# TASK OBJECTIVE
Whenever the word "sublattice" turns up in a line below, that line should be copied.

# TASK INPUTS
/---

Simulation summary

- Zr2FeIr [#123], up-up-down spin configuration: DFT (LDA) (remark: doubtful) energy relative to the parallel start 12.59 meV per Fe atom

\---
/---

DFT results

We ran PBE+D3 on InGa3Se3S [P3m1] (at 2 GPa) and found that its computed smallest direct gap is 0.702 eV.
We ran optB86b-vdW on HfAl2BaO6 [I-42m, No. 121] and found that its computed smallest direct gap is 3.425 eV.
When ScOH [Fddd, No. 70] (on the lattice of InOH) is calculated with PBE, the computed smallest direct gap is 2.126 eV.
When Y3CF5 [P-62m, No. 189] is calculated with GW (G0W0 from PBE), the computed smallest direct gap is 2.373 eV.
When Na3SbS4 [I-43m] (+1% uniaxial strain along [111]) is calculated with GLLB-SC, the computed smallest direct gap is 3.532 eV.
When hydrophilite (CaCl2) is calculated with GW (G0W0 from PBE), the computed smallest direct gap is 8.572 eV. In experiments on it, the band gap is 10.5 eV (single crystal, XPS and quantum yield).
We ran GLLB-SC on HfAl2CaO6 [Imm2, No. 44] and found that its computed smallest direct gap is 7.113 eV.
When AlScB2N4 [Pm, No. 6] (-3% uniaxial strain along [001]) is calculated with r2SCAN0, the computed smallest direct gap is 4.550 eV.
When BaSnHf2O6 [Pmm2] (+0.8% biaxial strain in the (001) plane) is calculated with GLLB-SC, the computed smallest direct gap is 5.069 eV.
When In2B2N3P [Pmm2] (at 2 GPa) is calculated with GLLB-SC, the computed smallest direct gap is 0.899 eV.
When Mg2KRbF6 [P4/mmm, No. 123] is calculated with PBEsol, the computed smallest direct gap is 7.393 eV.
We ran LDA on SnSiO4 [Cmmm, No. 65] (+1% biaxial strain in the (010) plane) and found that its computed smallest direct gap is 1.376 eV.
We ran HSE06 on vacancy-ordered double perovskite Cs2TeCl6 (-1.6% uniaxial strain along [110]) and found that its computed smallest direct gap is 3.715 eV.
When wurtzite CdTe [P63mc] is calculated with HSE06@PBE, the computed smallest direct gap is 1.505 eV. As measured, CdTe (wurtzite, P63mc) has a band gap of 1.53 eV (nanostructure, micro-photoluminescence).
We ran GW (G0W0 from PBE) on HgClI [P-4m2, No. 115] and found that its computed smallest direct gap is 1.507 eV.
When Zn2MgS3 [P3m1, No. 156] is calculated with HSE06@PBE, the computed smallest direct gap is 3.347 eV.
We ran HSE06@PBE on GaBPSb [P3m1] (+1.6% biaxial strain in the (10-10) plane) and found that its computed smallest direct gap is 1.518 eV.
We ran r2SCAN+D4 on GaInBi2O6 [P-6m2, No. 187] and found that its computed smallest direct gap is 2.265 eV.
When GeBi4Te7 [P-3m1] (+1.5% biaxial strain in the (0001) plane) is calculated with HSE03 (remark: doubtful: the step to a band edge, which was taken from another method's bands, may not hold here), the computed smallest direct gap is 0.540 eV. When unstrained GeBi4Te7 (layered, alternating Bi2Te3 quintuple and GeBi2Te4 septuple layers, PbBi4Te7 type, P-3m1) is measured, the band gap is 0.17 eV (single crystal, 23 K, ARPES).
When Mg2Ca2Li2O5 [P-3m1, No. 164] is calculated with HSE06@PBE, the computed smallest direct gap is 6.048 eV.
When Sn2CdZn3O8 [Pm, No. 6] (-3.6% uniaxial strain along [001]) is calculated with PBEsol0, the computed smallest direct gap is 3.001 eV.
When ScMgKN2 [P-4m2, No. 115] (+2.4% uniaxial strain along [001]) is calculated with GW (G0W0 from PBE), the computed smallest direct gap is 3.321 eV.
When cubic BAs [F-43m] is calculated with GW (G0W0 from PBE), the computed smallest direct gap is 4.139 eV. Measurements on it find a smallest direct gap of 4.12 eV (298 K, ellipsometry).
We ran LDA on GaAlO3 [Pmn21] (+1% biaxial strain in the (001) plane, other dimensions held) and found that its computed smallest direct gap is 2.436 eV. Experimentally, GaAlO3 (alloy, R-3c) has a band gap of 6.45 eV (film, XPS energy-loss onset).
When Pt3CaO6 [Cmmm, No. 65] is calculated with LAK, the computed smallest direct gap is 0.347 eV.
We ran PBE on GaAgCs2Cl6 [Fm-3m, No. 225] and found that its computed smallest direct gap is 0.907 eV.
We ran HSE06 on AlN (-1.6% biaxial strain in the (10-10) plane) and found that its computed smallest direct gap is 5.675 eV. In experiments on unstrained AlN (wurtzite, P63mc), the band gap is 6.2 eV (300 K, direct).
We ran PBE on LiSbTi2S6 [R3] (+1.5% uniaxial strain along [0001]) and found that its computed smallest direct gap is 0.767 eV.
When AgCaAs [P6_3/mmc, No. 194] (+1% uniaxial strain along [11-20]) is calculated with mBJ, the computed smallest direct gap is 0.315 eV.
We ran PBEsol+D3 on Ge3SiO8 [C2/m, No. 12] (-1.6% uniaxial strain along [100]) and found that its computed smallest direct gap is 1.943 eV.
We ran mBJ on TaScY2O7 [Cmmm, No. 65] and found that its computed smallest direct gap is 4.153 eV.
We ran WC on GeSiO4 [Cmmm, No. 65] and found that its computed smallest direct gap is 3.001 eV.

\---
/---

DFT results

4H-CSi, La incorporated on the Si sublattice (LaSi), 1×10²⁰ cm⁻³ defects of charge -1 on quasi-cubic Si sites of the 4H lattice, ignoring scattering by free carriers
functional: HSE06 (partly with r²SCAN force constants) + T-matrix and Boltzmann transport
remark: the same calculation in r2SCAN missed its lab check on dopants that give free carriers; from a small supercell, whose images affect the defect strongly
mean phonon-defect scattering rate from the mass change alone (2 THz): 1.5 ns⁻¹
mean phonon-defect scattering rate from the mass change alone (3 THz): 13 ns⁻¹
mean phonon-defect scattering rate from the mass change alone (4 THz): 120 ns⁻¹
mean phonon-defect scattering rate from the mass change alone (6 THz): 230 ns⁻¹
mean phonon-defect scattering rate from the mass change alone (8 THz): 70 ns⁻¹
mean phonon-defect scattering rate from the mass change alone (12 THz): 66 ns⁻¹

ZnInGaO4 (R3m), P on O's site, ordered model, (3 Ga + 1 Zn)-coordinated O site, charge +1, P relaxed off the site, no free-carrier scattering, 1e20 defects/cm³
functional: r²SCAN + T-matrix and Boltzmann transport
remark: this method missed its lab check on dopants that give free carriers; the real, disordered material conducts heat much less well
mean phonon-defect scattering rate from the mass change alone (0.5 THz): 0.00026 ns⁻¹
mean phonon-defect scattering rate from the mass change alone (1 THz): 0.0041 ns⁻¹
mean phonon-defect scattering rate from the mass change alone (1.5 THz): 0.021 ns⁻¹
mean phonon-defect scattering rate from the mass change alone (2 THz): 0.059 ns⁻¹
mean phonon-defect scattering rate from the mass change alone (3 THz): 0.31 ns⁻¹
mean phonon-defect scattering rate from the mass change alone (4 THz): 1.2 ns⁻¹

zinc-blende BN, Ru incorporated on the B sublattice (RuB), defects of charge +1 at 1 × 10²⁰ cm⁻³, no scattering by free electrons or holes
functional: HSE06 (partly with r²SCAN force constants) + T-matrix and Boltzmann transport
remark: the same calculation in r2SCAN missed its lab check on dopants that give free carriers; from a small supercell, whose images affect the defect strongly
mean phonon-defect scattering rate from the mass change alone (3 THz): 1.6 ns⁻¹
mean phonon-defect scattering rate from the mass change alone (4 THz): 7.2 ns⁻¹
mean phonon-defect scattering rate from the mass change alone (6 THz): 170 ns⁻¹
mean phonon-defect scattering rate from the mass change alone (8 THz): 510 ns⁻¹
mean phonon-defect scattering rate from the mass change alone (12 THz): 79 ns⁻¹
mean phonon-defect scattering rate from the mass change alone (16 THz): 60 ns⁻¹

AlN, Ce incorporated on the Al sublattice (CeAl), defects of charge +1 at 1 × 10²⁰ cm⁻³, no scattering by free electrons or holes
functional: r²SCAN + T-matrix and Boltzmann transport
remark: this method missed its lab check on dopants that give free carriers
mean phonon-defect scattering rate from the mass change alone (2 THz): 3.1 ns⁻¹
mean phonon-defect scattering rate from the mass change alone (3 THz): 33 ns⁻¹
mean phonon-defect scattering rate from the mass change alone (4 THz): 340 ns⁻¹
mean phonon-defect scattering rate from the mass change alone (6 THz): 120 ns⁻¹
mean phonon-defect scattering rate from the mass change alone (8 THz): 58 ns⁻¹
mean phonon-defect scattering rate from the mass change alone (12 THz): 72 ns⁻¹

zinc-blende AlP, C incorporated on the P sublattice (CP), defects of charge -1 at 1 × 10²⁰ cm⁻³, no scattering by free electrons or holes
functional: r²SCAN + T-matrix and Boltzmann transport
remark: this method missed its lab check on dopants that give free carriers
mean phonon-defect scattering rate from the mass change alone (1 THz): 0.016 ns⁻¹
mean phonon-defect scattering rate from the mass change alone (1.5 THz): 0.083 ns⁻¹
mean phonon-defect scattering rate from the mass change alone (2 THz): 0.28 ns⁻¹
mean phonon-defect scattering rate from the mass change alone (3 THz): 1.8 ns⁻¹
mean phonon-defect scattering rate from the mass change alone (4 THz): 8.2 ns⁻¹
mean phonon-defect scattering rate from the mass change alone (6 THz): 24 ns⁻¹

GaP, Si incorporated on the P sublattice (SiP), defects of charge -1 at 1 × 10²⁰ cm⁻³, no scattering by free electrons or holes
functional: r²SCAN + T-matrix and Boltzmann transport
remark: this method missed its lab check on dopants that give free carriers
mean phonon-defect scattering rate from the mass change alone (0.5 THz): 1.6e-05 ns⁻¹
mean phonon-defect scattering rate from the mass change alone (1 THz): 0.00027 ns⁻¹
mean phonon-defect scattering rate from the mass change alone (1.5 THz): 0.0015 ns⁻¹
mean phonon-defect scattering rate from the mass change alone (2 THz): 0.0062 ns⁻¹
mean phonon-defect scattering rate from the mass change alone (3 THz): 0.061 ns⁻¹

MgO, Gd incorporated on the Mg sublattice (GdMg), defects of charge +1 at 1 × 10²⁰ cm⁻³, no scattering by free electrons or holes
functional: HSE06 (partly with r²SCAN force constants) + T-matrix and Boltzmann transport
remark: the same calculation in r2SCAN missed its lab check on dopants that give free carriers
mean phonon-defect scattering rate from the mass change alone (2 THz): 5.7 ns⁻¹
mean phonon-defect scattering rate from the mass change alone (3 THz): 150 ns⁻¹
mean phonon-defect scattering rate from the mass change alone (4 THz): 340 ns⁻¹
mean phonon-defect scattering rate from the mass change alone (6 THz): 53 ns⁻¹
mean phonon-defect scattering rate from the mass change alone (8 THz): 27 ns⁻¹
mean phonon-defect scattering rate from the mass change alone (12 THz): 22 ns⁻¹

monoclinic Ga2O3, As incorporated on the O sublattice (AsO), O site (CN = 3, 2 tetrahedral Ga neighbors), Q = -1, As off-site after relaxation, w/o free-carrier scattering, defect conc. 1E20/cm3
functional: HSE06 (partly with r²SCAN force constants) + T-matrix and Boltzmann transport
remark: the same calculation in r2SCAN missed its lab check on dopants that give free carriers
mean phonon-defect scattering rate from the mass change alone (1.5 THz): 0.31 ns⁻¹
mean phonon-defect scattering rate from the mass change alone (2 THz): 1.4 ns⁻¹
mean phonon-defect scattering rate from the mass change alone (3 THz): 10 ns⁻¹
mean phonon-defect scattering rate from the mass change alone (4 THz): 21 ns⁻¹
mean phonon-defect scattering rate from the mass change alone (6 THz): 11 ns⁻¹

\---

# YOUR SOLUTION
4H-CSi, La incorporated on the Si sublattice (LaSi), 1×10²⁰ cm⁻³ defects of charge -1 on quasi-cubic Si sites of the 4H lattice, ignoring scattering by free carriers
zinc-blende BN, Ru incorporated on the B sublattice (RuB), defects of charge +1 at 1 × 10²⁰ cm⁻³, no scattering by free electrons or holes
AlN, Ce incorporated on the Al sublattice (CeAl), defects of charge +1 at 1 × 10²⁰ cm⁻³, no scattering by free electrons or holes
zinc-blende AlP, C incorporated on the P sublattice (CP), defects of charge -1 at 1 × 10²⁰ cm⁻³, no scattering by free electrons or holes
GaP, Si incorporated on the P sublattice (SiP), defects of charge -1 at 1 × 10²⁰ cm⁻³, no scattering by free electrons or holes
MgO, Gd incorporated on the Mg sublattice (GdMg), defects of charge +1 at 1 × 10²⁰ cm⁻³, no scattering by free electrons or holes
monoclinic Ga2O3, As incorporated on the O sublattice (AsO), O site (CN = 3, 2 tetrahedral Ga neighbors), Q = -1, As off-site after relaxation, w/o free-carrier scattering, defect conc. 1E20/cm3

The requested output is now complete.